== Reading text ==
Start of Block

RabbitMQ: Backoff is king

Posted on Sep 7, 2020

RabbitMQ is a fantastic piece of infrastructure for building event driven systems, but it’s far too easy to skip a key implementation detail early on (in haste, or ignorance) and end up creating extremely fragile systems. What I am referring to here is Message Redelivery and the need for some form of back-off.

The worst-case scenario runs as follows: you have a series of queues that consume events that are published to your exchange. For some reason, message handling fails (perhaps as a service the consumer depends on fails) and the messages are rejected, leading them to be redelivered. If the upstream service is still down, then it fails again. Over time, messages that have failed to be delivered begin to build up, leading to a greater and greater rate of message delivery to your consumers. This can then contribute to a greatly increased MTTR as increased rate of message consumption leads to yet more pressure on the already degraded upstream service. If this continues to run away, more and more resources will be consumed as the number of messages that can not be handled builds up, potentially leading to system wide outage.

End of Block

== What to work on ==
(A) Decide whether each of these statements agrees with the text on RabbitMQ. Reply yes or no for each, and quote the words that settle it.
(i) The text describes RabbitMQ as a poor choice for event driven systems.
(ii) Messages are redelivered after they are rejected.
(iii) As undelivered messages build up, the rate of message delivery to consumers falls.
(B) Using the text on RabbitMQ, answer these questions briefly.
(i) On what date was it posted?
(ii) What do the queues in the worst-case scenario consume?
(iii) What could be the eventual result if more and more resources are consumed?

== Source material ==
Start of Block

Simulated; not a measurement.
{"formula": "Ca5AuGa4", "space_group": "P4/mmm", "property": "optical response and colour of a metal", "method": {"name": "r²SCAN", "program": "dft", "known_error": "In our tests on 21 metals, its reflectance near 633 nm missed the measured one by 4 percentage points in the median, but by 19 to 28 in copper, TiN and AuAl₂, and in an earlier test by 38 in VN."}, "notes": ["The spectrum is that of independent particles, without local fields or spin–orbit coupling. The free electrons' damping isn't calculated, but taken as 0.1 eV. The transitions between bands are smeared by 0.1 eV, and their lifetimes, which would smooth peaks and dips, are left out.", "A reflectance is a flat surface's at normal incidence, and the colour is that of its mirror reflection in daylight. They and ε are means over polarisations. The film is free-standing and has that mean ε, and the sunlight is AM1.5G. The sphere is far smaller than the wavelength, and a value for a range is a mean over photon energy. The dip is the lowest clear local minimum from 390 to 750 nm, and its place is only rough.", "The lowest plasmon is taken as the first energy at which ε₁ rises through zero with an ε₂ under 2, or under 5 if that zero is sharp. The strongest peak of energy loss can lie far higher. Over 8 eV ε₁ often grazes zero, so the plasmon can be many eV wide, and another zero could have counted. Its energy hasn't been tested against measurement."], "structure": {"cell": {"a": 3.643, "c": 18.163}, "sites": [["Ca", "1a", 0, 0, 0], ["Ca", "2g", 0, 0, 0.2003], ["Ca", "2g", 0, 0, 0.4018], ["Au", "1d", 0.5, 0.5, 0.5], ["Ga", "2h", 0.5, 0.5, 0.1024], ["Ga", "2h", 0.5, 0.5, 0.2987]], "relaxed_in": "r²SCAN", "starting_structure": "a calculated one from the Alexandria database"}, "values": {"unscreened_plasma_energy_of_free_electrons_eV": 5.82, "least_unscreened_plasma_energy_over_polarisations_eV": 5.11, "polarisation_of_plasmon_and_onset": "across c", "lowest_plasmon_eV": 11.31, "interband_onset_eV": null, "reflectance_percent": {"450 nm": 48, "550 nm": 64, "633 nm": 71, "650 nm": 72}, "permittivity_at_633_nm": {"ε1": -11, "ε2": 9.1}, "dip_in_reflectance": {"wavelength_nm": 460, "reflectance_percent": 47}, "interband_ε2": {"0.5 eV": 60, "0.75 eV": 29, "1 eV": 17, "1.25 eV": 14, "1.5 eV": 17, "2 eV": 8.4, "3 eV": 7.3, "5 eV": 4.4}, "plasmonic_quality_−ε1/ε2_at_633_nm": 1.2, "colour_CIELAB": {"L*": 84, "a*": 1, "b*": 13, "C*": 13}, "sunlight_absorbed_by_an_opaque_piece_percent": 29, "daylight_through_a_10_nm_film_percent": 43, "width_of_hyperbolic_range_eV": 0.0, "absorption_of_a_small_sphere_in_water_um2_per_um3": {"400 to 700 nm": 30, "700 to 1350 nm": 4.8}, "mean_interband_ε2_from_800_to_2500_nm": 23}, "ground_state": {"method": "r²SCAN", "program": "dft", "energy_above_hull_meV_per_atom": 54, "magnetic_order": "none"}, "notes_on_the_results": {"notes": ["The free electrons' plasma energy is 5.82 eV (6.1 across c and 5.1 along c). The plasmon is given for light polarised across c, where the crystal conducts best. With the transitions between bands, the lowest plasmon lies at 11.31 eV, where that polarisation's ε₁ rises through zero and ε₂, with the free electrons' part, is 0.38.", "Up to 8 eV, the mean ε₂ of the transitions between bands has a local peak of 8.5 at 2.8 eV. For light polarised across c, the ε₂ of the transitions between bands is already over 1 at 0.3 eV, the lowest energy that is looked at, so no onset is given. A clear window, in which it stays under 1 just above the plasmon, is looked for only where the plasmon lies under 5 eV.", "At 633 nm, depending on the polarisation, it reflects 74% across c and 64% along c, a contrast of 9 points by the unrounded values.", "The absorption of a small sphere of it in water has no strong, clear peak between 0.5 and 5 eV, but rises to 86 μm² per μm³ by 5 eV. The sphere's plasmon needs ε₁ near −3.5 and a small ε₂."]}, "run_times": {"this_property": ["r²SCAN single point with independent-particle optics (10 atoms, 288 k-points, 157 bands, k·p interpolation between the k-points): 1.8 min on 4 vCPUs (AMD EPYC)."]}}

End of Block

== Answers to each task ==
(A)
(i) No: "RabbitMQ is a fantastic piece of infrastructure for building event driven systems"
(ii) Yes: "the messages are rejected, leading them to be redelivered"
(iii) No: "leading to a greater and greater rate of message delivery to your consumers"

(B)
(i) Sep 7, 2020
(ii) Events that are published to your exchange
(iii) System wide outage